President Barack Obama signed an executive order authorizing a 2.1 percent pay parity for civilian employees in 2017. This order supersedes the one he signed ba...

In the waning days of his administration, President Barack Obama officially authorized a 2.1 percent pay raise for civilian employees in 2017.

The executive order, which the president signed Dec. 27, makes the alternative pay adjustments official for the next year. This follows Obama’s Dec. 8 letter to Congress, in which he directed agencies to give civilian workers a pay raise in line with that of Defense Department employees.

This executive order supersedes the one he signed Nov. 29, which called for a 1.6 percent raise that included a locality adjustment.

Federal employees looking for more details on their specific 2017 salary can find updated pay adjustment tables, including locality raises, from the Office of Personnel Management here.

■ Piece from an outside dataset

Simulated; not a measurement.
{"formula": "CaMgNiH4", "space_group": "P2_13", "property": "dielectric response", "method": {"name": "r²SCAN perturbation theory, at 0 K", "program": "dft"}, "notes": ["The indices and the reflectance, at normal incidence, hold well below the gap and above the vibrations, and the polarisability is by Clausius and Mossotti's relation.", "Tensors have x along a and y in the plane of a and b, and a Born tensor is that of the atom at its site's listed position, with a row for each direction of the field. An element's sites are numbered in the structure's order.", "The listed frequencies are harmonic, at Γ and transverse, with each degenerate set given once. Stability away from Γ wasn't calculated.", "The static permittivity is for a cell that keeps its shape, so it leaves out any part from a piezoelectric strain.", "The remaining notes are on the crystal's structure and ground state.", "The gap in r²SCAN is typically 20 to 30% too narrow, by our tests."], "values": {"static_permittivity": 23.4, "electronic_permittivity": 6.48, "ionic_permittivity": 17.0, "refractive_index": 2.55, "principal_refractive_indices": [2.546, 2.546, 2.546], "birefringence": 0.0, "reflectance_below_the_gap": 0.19, "electronic_polarisability_Å3_per_formula_unit": 11.6, "static_permittivity_tensor": [[23.4, 0, 0], [0, 23.4, 0], [0, 0, 23.4]], "electronic_permittivity_tensor": [[6.48, 0, 0], [0, 6.48, 0], [0, 0, 6.48]], "born_charges_e": [{"site": "Ca", "mean": 2.32, "tensor": [[2.32, -0.03, -0.07], [-0.07, 2.32, -0.03], [-0.03, -0.07, 2.32]]}, {"site": "Mg", "mean": 1.82, "tensor": [[1.82, -0.3, -0.13], [-0.13, 1.82, -0.3], [-0.3, -0.13, 1.82]]}, {"site": "Ni", "mean": -1.87, "tensor": [[-1.87, 0.02, 0.1], [0.1, -1.87, 0.02], [0.02, 0.1, -1.87]]}, {"site": "H1", "mean": -0.68, "tensor": [[-0.68, -0.22, -0.18], [-0.18, -0.68, -0.22], [-0.22, -0.18, -0.68]]}, {"site": "H2", "mean": -0.53, "tensor": [[-0.42, 0.02, 0.16], [0.02, -0.48, -0.01], [0.21, 0, -0.69]]}], "infrared_active_frequencies_cm-1": [74, 142, 166, 178, 203, 234, 291, 326, 489, 499, 563, 691, 722, 769, 860, 870, 1558, 1619, 1624, 1652], "permittivity_that_each_adds": [11.4, 0.02, 0.05, 2.87, 0.03, 0.52, 0.86, 0.08, 0.01, 0.03, 0.37, 0.3, 0.04, 0.0, 0.02, 0.17, 0.17, 0.01, 0.01, 0.01], "other_optical_frequencies_cm-1": [51, 126, 147, 168, 178, 299, 510, 587, 707, 821, 873, 1559, 1609, 1670], "highest_polar_longitudinal_frequency_cm-1": 1653}, "structure": {"cell": {"a": 6.697}, "sites": [["Ca", "4a", 0.3212, 0.3212, 0.3212], ["Mg", "4a", 0.6643, 0.6643, 0.6643], ["Ni", "4a", 0.0461, 0.0461, 0.0461], ["H", "4a", 0.9103, 0.9103, 0.9103], ["H", "12b", 0.0483, 0.561, 0.2407]], "relaxed_in": "r²SCAN", "starting_structure": "a calculated one from the Materials Project"}, "ground_state": {"method": "r²SCAN", "program": "dft", "energy_above_hull_meV_per_atom": 0, "magnetic_order": "none"}, "notes_on_the_results": {"notes": ["Of the 17.0 that the ions add to the mean permittivity, 11.4 comes from the vibration at 74 cm⁻¹ (kinetic energy 70% Ca and 18% Ni) and 2.87 from that at 178 cm⁻¹ (72% Ca and 22% Ni). The polar vibrations' mean frequency, weighted by what each adds and taken over inverse squares, is 88 cm⁻¹.", "The lowest optical vibration's kinetic energy is 80% Ca and 17% Mg, and the highest one's 100% H."], "on_the_method": {"known_error": "In our tests against measurements, in r²SCAN, electronic permittivities over 5, in transition metals' compounds, were typically 16% too high (12 crystals), and static ones from 20 to 40 were 16% off (20, mostly measured at room temperature)."}}, "run_times": {"this_property": ["r²SCAN DFPT Γ-point phonons, permittivity and Born charges with their ground state (28 atoms, 54 k-points, further k-points of its own for the field's response): 55 s on 16 vCPUs (AMD EPYC).", "r²SCAN DFPT Γ-point phonons with their ground state (28 atoms, 250 k-points): 2.4 min on 16 vCPUs (AMD EPYC).", "Together these used 54 vCPU-minutes."]}}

An OPM memo also notes that the 2013 pay freeze on the vice president and some senior officials will continue through the beginning of the year. Because Congress passed a continuing resolution that holds agency funding at fiscal 2016 levels through Apr. 28, the pay freeze for those political appointees will continue until lawmakers suggest and pass an alternative.

In addition, acting OPM Director Beth Cobert approved a 1 percent raise for roughly 40,000 employees covered under special pay rates. The decision comes after OPM’s annual special pay rate review. Because no agency made an alternative request to adjust the special rates, OPM will increase all special rate pay tables.

“Based on the 2016 annual review of GS special rates, I have approved a 1 percent increase for all Title 5 special rate tables equal to the 1 percent increase in GS base rates,” Cobert wrote in a Dec. 27 memo. “Both the increased GS base rates and the increased GS special rates will be effective on the first day of the first applicable pay period beginning on or after Jan. 1, 2017.”

OPM may sometimes set higher special pay rates as an incentive to recruit or retain employees in certain occupations or specialties or workers in a remote location or with undesirable working conditions.